08 Nov 2012
While a good property that is priced right will sell at any time, the summer months are historically regarded as the best time to put your home on the market.
This is according to Seeff chairman, Samuel Seeff, who says demand tends to spike from about October onwards with a notable increase in buyer enquiries and show house attendance.
Annual bonuses, salary increases and job promotions also impact demand in the latter and early part of the year as homeowners start thinking about upgrading or downscaling. This is also when adult children start thinking about leaving home or heading off to university leaving empty-nesters to start looking around for smaller accommodation or even a move to the countryside or coast, he says.
Those who find the economy tough will also now look to downscale to a smaller home, more affordable neighbourhood or perhaps consider moving into rental accommodation for a while. First-timers will usually start thinking about getting a foothold in the property market.
Although the season is important, sellers need to consider the impact of the prevailing economic climate, says Seeff. While smart sellers will get their property listed as soon as they can, they need to look at longer mandates given that buyers are still taking their time before putting pen to paper.
On average properties are still spending just under 16 weeks on the market compared to less than half of that time before 2007/8. Pricing is yet another vital consideration. Buyers are smart and know what they are looking for and at what price. If the price is unrealistic, they will often walk away rather than putting a lower offer in. Almost across the board, pricing is one of the most critical factors and heeding the advice of a credible real estate agent in terms of what is selling right now and at what price is more important than ever, he says.
While market conditions remain subdued, Seeff says that it is business as usual in the mid-market sectors with buoyant demand, especially in the affordable price bands below R2 million.

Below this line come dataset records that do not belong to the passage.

{"compound": "Sn₂S₃Se", "space_group": "Cm", "system": "atomically thin sheet, 1 monolayer", "method": "rev-vdW-DF2", "calculated smallest valence-to-conduction band gap at the same k-point [eV]": 1.067}
{"compound": "(10-10) Pt₃Pd₂Cu surface", "space_group": "P-3m1", "system": "thickness t = 4.7 Å", "method": "DFT (r2SCAN)", "work function φ [eV]": 5.43}
{"compound": "(0 1 0) MnFe₂Ga surface", "space_group": "Immm", "system": "thickness t = 8.0 Å", "method": "hybrid DFT (HSE06)", "magnetization M [μB/atom]": 2.36}
{"compound": "Pd₆AuZn₂", "system": "(010)-cut slab, ~11 Å thick ({001} of the parent tetragonal lattice), outermost Pd replaced by Cu", "method": "HISS", "calculated band gap [eV]": 0.00}
{"compound": "FrNa₂Cu₃P₂", "space_group": "R-3m", "system": "point defect Rb_Fr, 1 of 4 replaced", "method": "DFT (r2SCAN)", "unit-cell edge length a [Å]": 5.222, "cell length c [Å]": 23.44, "⟨d⟩ from the doped site to its 18 NNs [Å]": 3.904, "relative change in mean atomic volume [%]": -2.577}
{"compound": "(10-10) LiRhSe₂ surface", "space_group": "P-3m1", "system": "thickness t = 16.3 Å", "method": "DFT (r2SCAN)", "E_surf [J m⁻²]": 0.80}
{"compound": "(10-10) LuRhSn surface", "space_group": "P-62m", "system": "thickness t = 6.5 Å", "method": "DFT (r2SCAN)", "density of states within about 0.2 eV of the Fermi energy [states/eV per atom]": 0.728}
{"compound": "CaFePN", "space_group": "P4/nmm", "system": "point defect Na_Ca, 1 of 8 replaced", "method": "hybrid DFT (HSE06)", "density of states within about 0.4 eV of the Fermi energy [states/eV per atom]": 0.123}
{"compound": "rock salt HfB", "space_group": "Fm-3m", "method": "DFT (r2SCAN)", "density of states within about 0.4 eV of the Fermi energy [states/eV per atom]": 0.560}
{"compound": "(1 0 0) Rb₂CuAuCl₆ surface", "space_group": "I4/mmm", "system": "thickness t = 10.5 Å", "method": "hybrid DFT (HSE06)", "calculated band gap [eV]": 1.57}
{"compound": "SrInGaS₄", "space_group": "I222", "method": "hybrid DFT (HSE06)", "cell volume per atom [A^3/atom]": 25.2}
{"compound": "Sr₃Al₃Ge₂SbO₁₄", "space_group": "P321", "system": "point defect Na_Sr, 1 of 6 replaced", "method": "optB88-vdW", "total magnetization of the cell [μ_B]": 0.998, "max. atomic spin moment m_s [μ_B]": 0.101}
{"compound": "LiRuO3", "space_group": "Pnma", "system": "(001) surface, 10.0 Å film", "method": "HISS", "ionisation energy [eV]": 6.71}
{"compound": "MgHgSe₂", "space_group": "I-42d", "method": "PBEsol0", "calculated widest band gap in the vicinity of the Fermi level [eV]": 2.165, "calculated energy of the lowest unoccupied state relative to the highest occupied state [eV]": 2.165}
{"compound": "Sr₅Mg₄Zn", "space_group": "P4/mmm", "system": "point defect Hg_Zn, 1 of 4 replaced", "method": "DFT (r2SCAN)", "unit-cell edge length a [Å]": 4.049, "cell length c [Å]": 21.50, "⟨d⟩ from the doped site to its 8 NNs [Å]": 3.435, "relative change in mean atomic volume [%]": 0.297}
{"compound": "Ge₅Si₁₁", "space_group": "P3m1", "method": "GFN1-xTB (tight binding)", "calculated energy of the lowest unoccupied state relative to the highest occupied state [eV]": 0.183}
{"compound": "(1 0 0) ZrV₂B₂ surface", "space_group": "I4/mmm", "system": "thickness t = 10.2 Å", "method": "DFT-LDA", "density of states within about 0.2 eV of the Fermi energy [states/eV per atom]": 0.684}
{"compound": "Zr₂Ta₂MoC₅", "space_group": "Cm", "system": "point defect P_C (next to 6 Ta), 1 of 15 replaced", "method": "OFR2", "remark": "doubtful: it includes the strain energy of another functional's geometry", "energy of substitution [eV]": 1.25}
{"compound": "ScAl₃As₄S₁₆", "space_group": "I-4", "method": "hybrid DFT (HSE06)", "formation energy per atom [eV atom⁻¹]": -0.56}
{"compound": "K₂MnSe₂", "space_group": "Ibam", "system": "neutral point defect V_K, 30-atom supercell", "method": "DFT (PBEsol)", "remark": "not the ground state", "total magnetization of the cell [μ_B]": 29, "max. atomic spin moment m_s [μ_B]": 4.170}
{"compound": "ScSbSeTe₂", "space_group": "C2/m", "system": "atomically thin sheet, 1 monolayer", "method": "MS1", "electron affinity [eV]": 4.13}
{"compound": "Ca₂GeP₂", "space_group": "Cmc2₁", "system": "neutral point defect Liᵢ, 30-atom supercell, referenced to the pure elements", "method": "PET-OMAD-S (machine-learned potential)", "defect formation energy [eV]": -0.29}
{"compound": "Rb₂CaAgF₆", "space_group": "P4/mmm", "system": "neutral point defect V_F (next to 2 Ca), 30-atom supercell", "method": "DFT (PBEsol)", "mean radial displacement of the defect's first coordination shell (positive outward) [Å]": 0.117, "maximum host-atom displacement [Å]": 0.588}
{"compound": "Sn₂Pt₃SSe₉", "space_group": "P3m1", "system": "neutral point defect V_Se (site 3 of 9), 45-atom supercell", "method": "HISS", "calculated widest band gap in the vicinity of the Fermi level [eV]": 0.245, "calculated energy of the lowest unoccupied state relative to the highest occupied state [eV]": 0.000}
{"compound": "La₄Te₇", "space_group": "Cmm2", "system": "point defect I_Te (5-fold site), 1 of 21 replaced", "method": "BEEF-vdW", "density of states within about 0.4 eV of the Fermi energy [states/eV per atom]": 0.232}
{"compound": "Ag₄SnSe₅", "system": "(001)-cut slab, approximately 8 Å thick, with Pb on the outermost Sn sites", "method": "DFT (PBEsol)", "mean distance to the closest neighbouring atom [Å]": 2.674, "thickness t measured between outermost atomic centres [Å]": 5.806, "nearest-neighbor distance between a substituted site and the rest of the film [Å]": 2.903}
{"compound": "B1 ScSe", "system": "point defect Ge_Sc, 1 of 16 replaced", "method": "vdW-DF-cx", "remark": "doubtful: it includes the strain energy of another functional's geometry", "energy of substitution [eV]": 3.43}
{"compound": "TaW3S2Se6", "space_group": "Pm", "method": "TASK", "density of states within about 0.4 eV of the Fermi energy [states/eV per atom]": 0.216}
{"compound": "SrMgPdZn", "space_group": "R3m", "system": "neutral point defect Pd_Mg, 32-atom supercell, referenced to the pure elements", "method": "DFT (PBEsol)", "defect formation energy [eV]": -0.40}
{"compound": "Cr4Ga", "space_group": "I4/m", "system": "V substituting for Cr, 8.33% V", "method": "r²SCAN+rVV10", "remark": "doubtful: the average over energy may be far from the value at the Fermi level itself, and can even change the other way", "density of states within about 0.4 eV of the Fermi energy [states/eV per atom]": 0.661}
{"compound": "BiGaSnTe", "space_group": "R3m", "system": "neutral Bi vacancy, 28-atom cell, from the pure elements", "method": "rVV10", "defect formation energy [eV]": 0.55}
{"compound": "fcc Cu", "method": "DFT (PBEsol)", "density of states within about 0.4 eV of the Fermi energy [states/eV per atom]": 0.293}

High household debt levels continue to bear on the ability of banks to grant more home loans, but buyers who are in good credit standing and are able to put down a cash deposit, are taking advantage of the favourable buying conditions.
"Our agents are certainly reporting that there is a more positive sentiment in the market and that the low interest rate has spurred increased activity and a willingness to buy. We are now even beginning to see stock shortages in the affordable areas," he says.

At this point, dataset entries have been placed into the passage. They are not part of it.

Computed values

1. MgZn in #187, ε_biax = +0.75% in the (0001) plane: PBEsol frequency of the lowest Γ-point optical mode (negative values denote imaginary frequencies) 154.7 cm⁻¹
2. Ca2ZrTiO6 in Amm2: PBEsol frequency of the lowest Γ-point optical mode (negative values denote imaginary frequencies) -132.3 cm⁻¹
3. Li₈Te₃O in #221: MACE-MPA-0 (machine-learned potential) frequency of the lowest Γ-point optical mode (negative values denote imaginary frequencies) -149.9 cm⁻¹
4. Au₂GeS₃ in #43: PET-OMat-S (machine-learned potential) frequency of the lowest Γ-point optical mode (negative values denote imaginary frequencies) 15.08 cm⁻¹
5. LiInO2 in P4/nmm, -0.75% biaxial strain in the (001) plane: PBE+D3(BJ) frequency of the lowest Γ-point optical mode (negative values denote imaginary frequencies) 60.36 cm⁻¹
6. 1T-SnSe2 in P-3m1: vdW-DF frequency of the lowest Γ-point optical mode (negative values denote imaginary frequencies) 114.0 cm⁻¹
7. CdAl7 in P4/mmm: PBEsol frequency of the lowest Γ-point optical mode (negative values denote imaginary frequencies) 92.31 cm⁻¹
8. MnCoNi₆ in #123: MEAM (force field) frequency of the lowest Γ-point optical mode (negative values denote imaginary frequencies) 147.8 cm⁻¹
9. ScInGa2O6 in R3: MACE-MPA-0+D3(BJ) (machine-learned potential) frequency of the lowest Γ-point optical mode (negative values denote imaginary frequencies) 146.4 cm⁻¹
10. TiNF in #216: PBE+U frequency of the lowest Γ-point optical mode (negative values denote imaginary frequencies) 242.9 cm⁻¹
11. Sn₂GeSi in #156, external pressure of 3 GPa: RPBE frequency of the lowest Γ-point optical mode (negative values denote imaginary frequencies) 38.63 cm⁻¹
12. Co₄HfTiSi₄ in #65: PET-OMat-S (machine-learned potential) frequency of the lowest Γ-point optical mode (negative values denote imaginary frequencies) 86.78 cm⁻¹
13. β-quartz SiO₂: Vashishta (force field) frequency of the lowest Γ-point optical mode (negative values denote imaginary frequencies) -101.2 cm⁻¹
14. HfTiSe4 in P21/m: PBEsol+U+D3(BJ)-ATM frequency of the lowest Γ-point optical mode (negative values denote imaginary frequencies) 44.46 cm⁻¹
15. YSc₂N₃ in #139, under biaxial strain of +2.4% in the (001) plane, other dimensions fixed: rev-vdW-DF2 frequency of the lowest Γ-point optical mode (negative values denote imaginary frequencies) 94.15 cm⁻¹
16. LaTiAl₄ in #191, +4.5% axial strain in the [112̄0] direction: PBEsol frequency of the lowest Γ-point optical mode (negative values denote imaginary frequencies) 125.7 cm⁻¹
17. CeB6 in Pm-3m: PBE frequency of the lowest Γ-point optical mode (negative values denote imaginary frequencies) 173.6 cm⁻¹
18. Ga₆PAs₄Sb in #146: PET-OMAD-S (machine-learned potential) frequency of the lowest Γ-point optical mode (negative values denote imaginary frequencies) 51.02 cm⁻¹
19. K2ClBr in R-3m: PBEsol frequency of the lowest Γ-point optical mode (negative values denote imaginary frequencies) 85.48 cm⁻¹, average high-frequency dielectric constant 2.508, n∞ (orientational average) 1.584, optical anisotropy Δn (ne − no) -0.003
20. C in Fd-3m, -0.5% biaxial strain in the (111) plane: PBE frequency of the lowest Γ-point optical mode (negative values denote imaginary frequencies) 1296 cm⁻¹
21. KBiHf₂O₆ in #12: r²SCAN+D3(BJ) frequency of the lowest Γ-point optical mode (negative values denote imaginary frequencies) -46.56 cm⁻¹
22. MoSe2, sheet: PBEsol frequency of the lowest Γ-point optical mode (negative values denote imaginary frequencies) 167.6 cm⁻¹
23. Co₂PtNi in #160: MACE-MPA-0 (machine-learned potential) frequency of the lowest Γ-point optical mode (negative values denote imaginary frequencies) 72.51 cm⁻¹
24. Al4SbPAs2 in Pm: PBEsol frequency of the lowest Γ-point optical mode (negative values denote imaginary frequencies) 52.56 cm⁻¹
25. Cd₂SSe in #115, +1% axial strain in the [100] direction: Stillinger-Weber (force field) frequency of the lowest Γ-point optical mode (negative values denote imaginary frequencies) 117.2 cm⁻¹
26. CuGaO2 in P63/mmc, on the lattice of CuInO2: PBEsol frequency of the lowest Γ-point optical mode (negative values denote imaginary frequencies) 51.11 cm⁻¹
27. 4H-Ge, shear strain of +3.6% between the [11̄00] and [112̄0] directions: PET-MAD-S 1.6 (machine-learned potential) frequency of the lowest Γ-point optical mode (negative values denote imaginary frequencies) 47.90 cm⁻¹
28. Ge₃Si in #115: LDA frequency of the lowest Γ-point optical mode (negative values denote imaginary frequencies) 75.05 cm⁻¹
29. CsRe₂P₂ in #139: LDA frequency of the lowest Γ-point optical mode (negative values denote imaginary frequencies) 66.99 cm⁻¹
30. CdCl2-type NiCl2 in R-3m, -1% biaxial strain in the (0001) plane: rev-vdW-DF2 frequency of the lowest Γ-point optical mode (negative values denote imaginary frequencies) 169.5 cm⁻¹
31. Hg in #191: PBE frequency of the lowest Γ-point optical mode (negative values denote imaginary frequencies) 11.65 cm⁻¹
32. Ga₄Al₄As₇Sb in #6: PET-OMAD-S (machine-learned potential) frequency of the lowest Γ-point optical mode (negative values denote imaginary frequencies) 44.86 cm⁻¹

He says their licensees across the major metropolitan residential areas report that smaller, often starter homes and sectional title properties priced below R800 000 are most in demand with about 60% of all demand falling into this category. This is followed by family homes with small to medium sized gardens, townhouses and apartments priced up to R1.5 million which represents about 25% of current market demand.
There also seems to be good uptake in new developments that offer affordable homes, driven largely by the low barriers to entry. Costs are usually included in the sales price and these developments are often pre-approved with the major banks willing to grant sometimes up to 100 percent bonds, especially for first-time buyers.

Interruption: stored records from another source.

DFT results

LDA run on potassium hexabromoselenate [Fm3̄m], uniaxial strain ∥ [110]: -1% finished: volume = 29 Å³/atom [measured: unstrained K2SeBr6 (Fm-3m): volume = 30.91 Å³/atom (diffraction)]
PET-OMAD-S (machine-learned potential) run on Zn₂SrPAs [P4mm] (remark: without LO-TO splitting) finished: highest Γ-point phonon frequency = 314 cm^-1
r2SCAN run on Sn₂CO₆ [C2] finished: θD from the mean sound velocity = 262.5 K
PBEsol run on YAg [Pm3̄m] finished: volume = 23 Å³/atom [measured: volume = 23.70 Å³/atom (diffraction)]
rigid-ion Morse (force field) run on ordered Zr₀.₂₅Ti₀.₇₅O₂ [Pm] finished: volume = 18 Å³/atom
PBEsol run on PaYO₄ [I4₁/amd], +1.5% isotropic strain within the (001) plane finished: εs = 24
PBE run on Ga₅In₂P₇ [R3m], +1.5% isotropic strain within the (0001) plane finished: electron effective mass m* = 0.07 m₀
PBE run on VSeO₅ [Pnma] finished: net magnetization = 0.1 μ_B/atom
PW91 run on Pb₂Ru₃La [P6/mmm], at 3 gigapascals finished: computed band gap = 0.0 eV
PBEsol run on ZrGe₂N₄ [R3m] (remark: doubtful) finished: unit-cell parameter c = 15.13 Å
PBE run on Mg₃SSeTe [P3m1], uniaxial strain ∥ [112̄0]: +1% finished: cell parameter a = 4.274 Å, unit-cell parameter c = 10.53 Å, theoretical density = 3.085 g/cm^3, ⟨dNN⟩ = 2.567 Å, shortest Te nearest-neighbour distance = 2.732 Å, longest Te–neighbour distance in the first coordination sphere = 2.805 Å
MACE-MPA-0 (machine-learned potential) run on In₃As₂Sb [I4̄m2] finished: B0 = 47 GPa
HSE06 run on AgLi₄F₅ [I4/mmm] finished: computed band gap = 2.3 eV
PET-MAD-S 1.6 (machine-learned potential) run on ordered ZnSn₀.₅Ge₀.₅O₃ [R3], at 8 gigapascals finished: volume = 10 Å³/atom
PBEsol run on Ni₃PtGe₄ [Pm] finished: cell parameter a = 5.422 Å, cell length b = 3.503 Å, unit-cell parameter c = 5.861 Å, theoretical density = 9.869 g/cm^3, ⟨dNN⟩ = 2.365 Å, conventional unit cell angle β = 90.18 deg
GW (G₀W₀@PBE) run on wurtzite AlAs [P63mc] finished: computed band gap = 2.4 eV [measured: AlAs (F-43m): band gap = 2.13 eV (indirect)]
First-principles data

Formula; Space group; System; Functional; Density of states N(E) averaged over approximately EF ± 0.4 eV [states/eV per atom]
TiPt2S2Se4; #164; neutral vacancy on the selenium sublattice (site 2 of 2), 36 atoms/cell; optB88-vdW; 0.406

First-principles data

r²SCAN+U+rVV10 gives CoTeO4 [P2/m] a V/N of 12.0 Å³/atom. r2SCAN gives HfZr5N6 [C2/m] a V/N of 12.0 Å³/atom. r2SCAN predicts that a statistically disordered mixed crystal of MgMoxCr1−xO4 (x = 0.75) [C2/m] has a V/N of 13.1 Å³/atom. r2SCAN gives Ca2NBr [R-3m] a V/N of 20.3 Å³/atom. r2SCAN gives a random alloy of Nb3Te0.25Pt0.75 [Pm-3n] a V/N of 17.6 Å³/atom. r²SCAN+U gives Rb2Ni(H2P2O7)2·2H2O [P-1] a V/N of 11.8 Å³/atom. r2SCAN gives 2H delafossite CuAlO2 a V/N of 9.9 Å³/atom. Experimentally, it has a volume of 9.99 Å³/atom (diffraction). r2SCAN gives Nb2B3 [Cmcm] a V/N of 10.1 Å³/atom. r2SCAN predicts that a statistically disordered mixed crystal of AgGaxAl1−xO2 (x = 0.5) [R-3m] has a V/N of 11.5 Å³/atom. r2SCAN gives a statistically disordered mixed crystal of MnxHf1−xCoGe (x = 0.75) [Pnma] a V/N of 13.7 Å³/atom. r2SCAN gives Pr2(HPO3)3·H2O [P21/c] a V/N of 12.1 Å³/atom. As measured, Pr2(HPO3)3·H2O (P21/c) has a volume of 11.94 Å³/atom (diffraction). r²SCAN+rVV10 predicts that a statistically disordered mixed crystal of GeSe1−xTex (x = 0.375) [Pnma] (remark: The semilocal gap was 0.10 eV narrower at other k-points than at the end members' valleys, so the gap is too wide by about that) has a V/N of 25.6 Å³/atom. r²SCAN+rVV10 predicts that HgTcBr4 [P-1] has a V/N of 29.9 Å³/atom. r2SCAN predicts that a random alloy of Y1.5Sc0.5O3 [Ia-3] has a V/N of 14.1 Å³/atom. r2SCAN predicts that GdCo3 [R-3m] has a V/N of 14.9 Å³/atom. r2SCAN predicts that a statistically disordered mixed crystal of YGe1−xSix (x = 0.267) [Cmcm] has a V/N of 22.4 Å³/atom.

School belt areas and suburbs with good transport access to business nodes in particular continue to see demand. Security and lower maintenance cost also remain key considerations for buyers, says Seeff. Well maintained properties that make the right impression tend to attract more buyer interest, but he says that in the more upmarket areas, buyers are snapping up older, often slightly cheaper properties with the view to renovating these.
With market conditions unlikely to shift to any significant degree for the foreseeable future, Seeff says that a new market reality with normalised pricing has set in. The low economic and employment growth, rising costs and inflationary pressure and high household debt levels combine to create subdued property market conditions.
There are buyers out there and there is a willingness to buy, he says. "There is little point in waiting if you want to or need to sell as the market is unlikely to make any dramatic upturn at least for the next 18 months. Even then, pick up will be gradual and we are unlikely to see a return of the 'boom' conditions that prevailed in the 2004 to 2007 period for some time."